It’s very difficult to make an effective horror film, yet filmmakers keep trying year after year. If I list titles like The Exorcist, The Omen, Psycho, Halloween, The Shining, The Amityville Horror, Alien and even last year’s Get Out and It, you immediately remember how you felt when you first saw those movies. Every day for the past week or so, I’ve seen promoted tweets for Hereditary on my Twitter feed that espouse how great it is and tell me to “believe the hype.” Hype ranks as perhaps the most scurrilous form of sales and marketing because it celebrates irrational thinking to some extent. Critics can get it wrong, but audience reactions almost always reflect the real mood. When I saw Hereditary, my fellow moviegoers fluctuated between laughter, ridicule and boredom with very little horror. I entered the screening with an open mind and left feeling decapitated. Hereditary sadly only inherits the bad habits of the worst M. Night Shyamalan films.
Writer/director Ari Aster released a number of shorts over the past few years, and Hereditary is his first feature film. Although I see lots of promise in Aster’s filmmaking skills, perhaps this subject matter would have worked better as a short. It’s easy to grab people and hold their attention for a few minutes, but only the best can do that for over two hours. Aster inserts some wonderful elements here like a creepy child, a spooky house, hints at a terrible past and extremely detailed miniatures. He just doesn’t know how to pull it all together in a consistent experience. There are at least two different taglines for the movie, and if even the marketing messages don’t match, the content might be equally flawed.

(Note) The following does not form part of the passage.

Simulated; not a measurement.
{"formula": "Sc2RuGe2", "space_group": "P4/mbm", "property": "relaxed structure and formation energy", "method": {"name": "r²SCAN", "program": "dft", "known_error": "On alloys and other crystals with few anions or none in our tests, it missed measured formation enthalpies by 0.05 eV per atom and volumes by 1.5% on average. Its competing phases and elements may have used any of our builds. Put on one zero, their energies agreed within 0.13 meV per atom in nine of ten, but about one magnetic run in fifty ended in another state."}, "notes": ["A learned potential took the relaxation's first steps, and DFT finished it. No distortion of lower symmetry was looked for, except any that an order of spins or orbitals brings, so the crystal may be unstable against one.", "The hull is built from a list of measured and predicted phases of these elements, in the same method. Most of those were relaxed by a learned potential and then loosely by DFT, which in a few left the potential's cell as it was.", "In our tests the cohesive energies of 22 transition metals missed by 0.4 eV per atom on average, and a compound carries its elements' errors in proportion.", "The states at the Fermi level are averaged over about 0.1 eV.", "The formation energy is relative to hcp Sc (ferromagnetic in r²SCAN, unlike the real metal; the moments lower that metal by about 40 meV per Sc atom), hcp Ru and diamond Ge."], "caution": "Some of these results are doubtful; see the notes after them.", "structure": {"cell": {"a": 6.567, "c": 3.997}, "sites": [["Sc", "4g", 0.1729, 0.6729, 0], ["Ru", "2b", 0, 0, 0.5], ["Ge", "4h", 0.3651, 0.8651, 0.5]], "relaxed_in": "r²SCAN", "before_relaxation": {"source": "a calculated one from the Alexandria database", "space_group": "P4/mbm", "cell": {"a": 6.588, "c": 4.035}, "sites": [["Sc", "4g", 0.1729, 0.6729, 0], ["Ru", "2b", 0, 0, 0.5], ["Ge", "4h", 0.3647, 0.8647, 0.5]]}}, "values": {"formation_energy_eV_per_atom": -0.847, "energy_above_hull_meV_per_atom": 20, "cohesive_energy_eV_per_atom": 5.27, "band_gap_eV": 0.0, "states_at_fermi_level_per_eV_per_atom": 0.42, "unenhanced_sommerfeld_coefficient_mJ_per_K2_per_mol_of_atoms": 0.99, "density_g_per_cm3": 6.48, "volume_Å3_per_atom": 17.24, "magnetic_order": "none", "dimensions_of_bonding": 3, "is_polar": false, "nearest_neighbours_Å": {"Ge–Ge": 2.51, "Ru–Ge": 2.56, "Sc–Ge": 2.68}, "neighbours": {"Sc": "6 Ge (2 at 2.68 and 4 at 2.85 Å), 4 Ru at 3.15 Å and 5 Sc (1 at 3.21 and 4 at 3.44 Å)", "Ru": "4 Ge at 2.56 Å and 8 Sc at 3.15 Å [cuboctahedron]", "Ge": "1 Ge at 2.51 Å, 2 Ru at 2.56 Å and 6 Sc (2 at 2.68 and 4 at 2.85 Å)"}, "shortest_distances_of_other_pairs_Å": {"Ru–Ru": 4.0}, "lowest_mixture_of_other_formulas": [{"formula": "ScRuGe", "space_group": "P-62m", "share_of_atoms": 0.6, "formation_energy_eV_per_atom": -0.849, "structure_is_from": "the Materials Project"}, {"formula": "ScGe", "space_group": "Cmcm", "share_of_atoms": 0.4, "formation_energy_eV_per_atom": -0.895, "structure_is_from": "the Materials Project"}], "energy_above_that_mixture_meV_per_atom": 20}, "notes_on_the_results": {"notes": ["In a separate calculation of its elastic constants at 0 K, a strain lowered the structure's energy, so it came out mechanically unstable. These values are for it undistorted.", "Learned potentials relaxed some other structures of this formula and put them higher, and DFT didn't calculate them, so one may still be lower. The nearest is in space group C2/m, and is estimated to lie about 15 meV per atom higher.", "The relaxed crystal is itself among the listed phases, one from Alexandria.", "No lower state came from starting with parallel or opposed spins. The first, coarse run had moments, which died in the relaxation."]}, "run_times": {"relaxation_and_ground_state": ["The learned potential PET-MAD, first guess at the structure, which DFT may not use (10 atoms): 13 s on 4 vCPUs (AMD EPYC).", "r²SCAN single point, 10 runs: from 7 s (10 atoms, 180 k-points, light settings) to 37 s (20 atoms, 96 k-points, spin-polarised, light settings) on 4 vCPUs (AMD EPYC), summing to 3.1 min.", "r²SCAN single point, 2 runs (20 atoms, spin-polarised, light settings): 14 s (96 k-points) and 16 s (90 k-points) on 16 vCPUs (AMD EPYC).", "r²SCAN relaxation, 2 runs (10 atoms, 216 k-points, spin-polarised, 4 steps): 13 to 14 s each on 16 vCPUs (AMD EPYC).", "r²SCAN single point with band energies (10 atoms, 250 k-points, bands at 148 k-points): 9 s on 16 vCPUs (AMD EPYC).", "Together these used 31 vCPU-minutes."]}}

The film opens on the text of an obituary. Of course, it’s not on screen long enough for you to read it. Lingering on an obituary for just an extra minute could easily heighten tension. It turns out that the obituary is for Ellen, the mother of Annie Graham (Toni Collette), an artist who slaves over dioramas with miniatures and works out her issues with scenes about her own life. Annie lives with husband Steve (Gabriel Byrne) and children Peter (Alex Wolff) and Charlie (Milly Shapiro) in an idyllic house that features her workshop and lots of dark corners. Annie and Ellen didn’t have the best relationship, but Ellen loved Charlie. The reactions of Annie and Charlie to Ellen’s death lead to more horrific events and cause Annie to explore séances.
Collette won me over in 1995’s Muriel’s Wedding and kept me coming back for every one of her films, including what I consider a perfect horror flick/ghost story — Shyamalan’s The Sixth Sense. She has such an expressive face and wide smile that I find almost all of her characters believable and lived in. Annie feels the same, yet later plot twists take Collette from understandable hysteria to silliness. Shapiro plays the weird daughter who likes to draw strange visions and disturbing subject matter. She makes a clucking sound out of habit, and the greatest failure of Hereditary is that Aster doesn’t make more use of Shapiro in her first film role after a successful run in the Broadway musical Matilda. The male actors don’t make as much of an impression. The usually reliable Byrne practically sleepwalks through this role, and his character reacts with aloofness much like I imagine Byrne did for his agent signing him up for this mess. Wolff recently appeared in Jumanji: Welcome to the Jungle, and his only reaction here is one of looking shocked or stoned — both the same.
Many problems kept me from being fully engaged and took me out of the experience. I laughed more than I was scared, and that’s a huge issue for a supposed horror film. In a séance that should creep me out, I couldn’t stop laughing because they attempted to contact a spirit poorly named Louie and repeated the name so much that I thought of the song “Louie Louie.” Sequences of relief balance the scenes of horror; unfortunately, those sequences go on too long and lead to tedium. Charlie has a serious nut allergy that is established early on, yet when faced with food that could contain nuts, she doesn’t think twice about eating it. Most horror films build up to a finale that almost feels out of control. At the point where things should ramp up, Hereditary stays flat and presents a finale that’s somehow more ridiculous than anything that came before it. Overly manipulative music, cheap jump scares and dreaded dream sequences further convinced me that Aster just wasn’t ready for this much of a challenge.
All of the elements for a great film are here. In fact, I want to see the movie suggested by the trailer. The right director could take the same subject matter and produce a better result. Instead, Aster squanders his good ideas and emphasizes the bad ones. Annie’s miniatures are stunning. A beautiful shot early in the movie seamlessly transitions from a miniature scene to the real world. Where’s more of that?! Playing off the models with the live action could have been a unique look at the plot. Glimpses of possible or imagined ghosts provide the only chills in the movie. More scenes like those could have won me over. Instead, Hereditary joins a long line of well-meaning flicks that don’t belong in the horror family tree.